Fani Willis fights back against House GOP efforts to derail Trump RICO case

Rep. Jim Jordan of Ohio in Phoenix in December 2021 (Gage Skidmore)

On Thursday, March 28 in an Atlantic courtroom, attorneys for Donald Trump tried to convince Fulton County Superior Court Judge Scott McAfee that District Attorney Fani Willis' election interference/RICO case against the 2024 GOP presidential nominee should be thrown out on First Amendment grounds.

The judge did not make a decision during the hearing, but legal experts on MSNBC (including Lisa Rubin and former federal prosecutor Barbara McQuade) had a lot to say about what went on in the courtroom. And some of them emphasized that the U.S. Constitution's First Amendment does not protect efforts to overturn election results.

So far, McAfee has kept Willis' prosecution going, although he has thrown out six of the charges while leaving many others in place. And the judge has resisted efforts to have Willis removed from the case, ruling that although the Fulton County DA's relationship with prosecutor Nathan Wade had the appearance of impropriety, it did not constitute a full-fledged conflict of interest.

READ MORE: Why Fani Willis was allowed to stay on as Trump prosecutor – and what happens next

Willis, in response to McAfee's ruling, has made it clear that she has no intention of resigning from the case. Meanwhile, Willis' battle with pro-Trump Republicans in Congress — including far-right House Judiciary Committee Chairman Jim Jordan (R-Ohio) — rages on.

Jordan, in February, issued a subpoena claiming that Willis' office has "misused federal funding." And Willis, according to Law & Crime's Colin Kalmbacher, has been pushing back aggressively against Jordan's claims.

"Willis wrote back in late February, seeking to contextualize the entire federal funds issue as the byproduct of a lawsuit filed by a disgruntled former employee who was 'terminated for cause,'" Kalmbacher explains in an article published on March 28. "At the same time, the (Fulton County) District Attorney's office began responding to the subpoena by producing around three dozen documents. Additionally, Willis said her office would continue producing any such relevant documents to the (House Judiciary) Committee on a rolling basis."
——
## TASK INSTRUCTIONS
Using the article on Fani Willis and the Trump RICO case, answer these questions briefly.
(a) How many of the charges has Judge Scott McAfee thrown out so far?
(b) In what month did Jim Jordan issue a subpoena?
(c) Around how many documents did the District Attorney's office produce when it began responding to the subpoena?
——
DFT results

| crystal | space group | case | method | remark | result | observed |
|---|---|---|---|---|---|---|
| C₈HfNb₈ | P-31m, trigonal | wavelength: 633, thickness: 10 | PBEsol, from the optical spectrum | - | plasma frequency of the Drude term 2.70 eV | - |
| HfSn2SeS5 | P3m1 | - | an optimally tuned hybrid (PBE-based) | - | optimally tuned αSR 32.1 %; spread of the WF selected for tuning 2.69 Å² | - |
| CeGeO4 | I41/a | - | r²SCAN+rVV10 | - | calculated E_gap 1.95 eV | - |
| CsCuHfS₃ | Cmcm, orthorhombic | - | DFT-r2SCAN | - | volume 23.8 Å³/atom | - |
| Cs2NaBiBr6 | Fm-3m | - | DFT-r2SCAN | - | ion-clamped dielectric constant (r²SCAN) 3.35 | - |
| IrZn | C2/m, monoclinic | - | DFT-r2SCAN | - | net magnetic moment μ 0.00 Bohr magnetons per atom | - |
| Ti3RhB4 | Pmmm | - | DFT-r2SCAN | - | volume 10.1 Å³/atom | - |
| TeZn₃ | P4/mmm, tetragonal | - | r²SCAN+rVV10 | - | net magnetic moment μ 0.00 Bohr magnetons per atom | - |
| Al₃Re₂ | P-3m1, trigonal | non-spin-polarized | DFT-r2SCAN | - | calculated E_gap 0.00 eV | - |
| P₂Ru₂Th | P-3m1, trigonal | - | DFT-PBEsol | - | enthalpy of formation -0.95 eV per atom | - |
| Li6Pt7Al16 | R-3m | - | DFT-r2SCAN | - | solar absorptivity of a planar surface 40 %; localized surface plasmon resonance quality factor −ε1/ε2 at 633 nm 0.43; 633 nm reflectivity 55 %; light transmittance τv of a layer of thickness 10 nm under daylight illumination 40 %; polarised reflectance contrast ΔR at 633 nm 2 points; second-highest principal plasma energy divided by the highest 1 | - |
| CaY2CBr4 | P-3m1 | - | DFT-r2SCAN | - | enthalpy of formation -1.79 eV per atom | - |
| Br₂Pb | P-3, trigonal | - | DFT-r2SCAN | - | enthalpy of formation -1.05 eV per atom | Br2Pb (Pnma): formation enthalpy -278.7 kJ/mol (standard enthalpy quoted from a thermochemical table) |
| BiCs₂K | P6₃/mmc, hexagonal | temperature: 600 | self-consistent phonons (a learned potential corrected by r²SCAN+rVV10, on DFT's structure as the potential relaxed it when warm) | - | temperature above which the structure is dynamically stable by SCPH with a machine-learning potential corrected to r2SCAN 0.0 K; σ^A (600 K, SCPH, r2SCAN-corrected MLIP, no zero-point motion) 0.84 | - |
| Sc₂TcZn | Fm-3m, cubic | - | DFT-PBEsol | - | logarithmic average phonon frequency ω_log 16.4 meV; clean-limit London penetration depth 49 nm; coherence length ξ of the defect-free superconductor 454 nm; λep⟨(ħω)²⟩ 190 meV² | - |
| BaHSBr | P63mc | - | r²SCAN+rVV10 | - | volume 28.9 Å³/atom | - |
| Rb3MoO3F3 | R3 | - | DFT-r2SCAN | - | net magnetic moment μ 0.00 Bohr magnetons per atom | - |
| BiO₆RbTi₂ | R3m, rhombohedral | - | DFT-r2SCAN | without LO-TO splitting | highest optical phonon frequency at Γ 814 cm-1 | - |
| NOZr₃ | R3m, rhombohedral | - | the learned potential PET-MAD, at its own relaxed structure and not DFT's | - | equilibrium volume predicted by a machine-learned interatomic potential 14.72 Å³/atom; formation energy ΔEf with structures relaxed and evaluated by a machine-learned interatomic potential -1.845 eV per atom; ML-potential decomposition energy (negative if stable, all structures relaxed with the same potential) 177 meV/atom | - |
| BaIr₂P₂ | I4/mmm, tetragonal | compare: structure | DFT-PBEsol | - | volume V from the PBE functional revised for solids (PBEsol) 19.40 Å³/atom; formation energy calculated with the PBEsol functional -0.899 eV per atom | volume 19.58 Å³/atom (diffraction) |
| As₄ClCsO₆ | P6/mmm, hexagonal | - | r²SCAN+rVV10 | - | volume 18.8 Å³/atom | - |
| CsF₃H₂ | C2, monoclinic | - | r²SCAN, of the electrons alone, at long wavelengths | - | refractive index 1.367; birefringence 0.037 | - |
| NaO₃TeTl | P3₁, trigonal | - | r²SCAN+rVV10 | - | enthalpy of formation -1.27 eV per atom | - |
| In₂LiRu | Fm-3m, cubic | compare: mixture | RPBE against the same mixture | - | RPBE formation energy with respect to the mixture of competing phases 64 meV/atom | - |
| BiCu₂Pt | F-43m, cubic | - | DFT-PBEsol | - | net magnetic moment μ 0.00 Bohr magnetons per atom | - |
| HfS₃ | P2₁/m, monoclinic | - | HSE06+D3 | - | calculated E_gap 1.88 eV | optical gap 2.8 eV (ZrSe3 type, optical absorption) |
| Cd₃Na | Pm-3m, cubic | - | DFT-PBE | - | calculated density 6.24 g cm⁻³; energy above the convex hull of competing phases 34 meV/atom; cohesive energy 0.90 eV per atom; electronic DOS g(EF) 0.38 per eV per atom | - |
| Cs₂Se₃Ti | Cmcm, orthorhombic | - | r²SCAN+rVV10 | - | net magnetic moment μ 0.00 Bohr magnetons per atom | - |
| Ge2ICl3 | P21/m | - | an independent-particle absorption spectrum (r²SCAN+rVV10, shifted to HSE06's gap) | - | optical anisotropy Δn (589 nm) 0.380; refractive index at a wavelength of 589 nm 2.40; calculated absorption onset relative to the band gap 0.21 eV | - |
| O₃RaSb | Fm-3m, cubic | - | r²SCAN, of the electrons alone, at long wavelengths | - | refractive index 2.462; birefringence 0.000 | - |
| H₈La₃ | Immm, orthorhombic | - | r²SCAN+rVV10 | - | net transport spin polarization along the majority-spin direction 0.0 %; rms group velocity of electrons at the Fermi energy 4.31 10⁵ m/s; minimum directional plasma frequency 1.47 eV; resistivity–mean free path product 42.3 10⁻¹⁶ Ω m²; minimum ρλ over the transport axes 26.7 10⁻¹⁶ Ω m²; (ρλ)_max (worst axis) 87.1 10⁻¹⁶ Ω m² | - |
| CaO₂Tl₂ | R-3m, rhombohedral | - | r²SCAN+rVV10 | - | CBM effective mass 0.79 m₀ | - |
——
## RESPONSE BOX
(a) Six
(b) February
(c) Around three dozen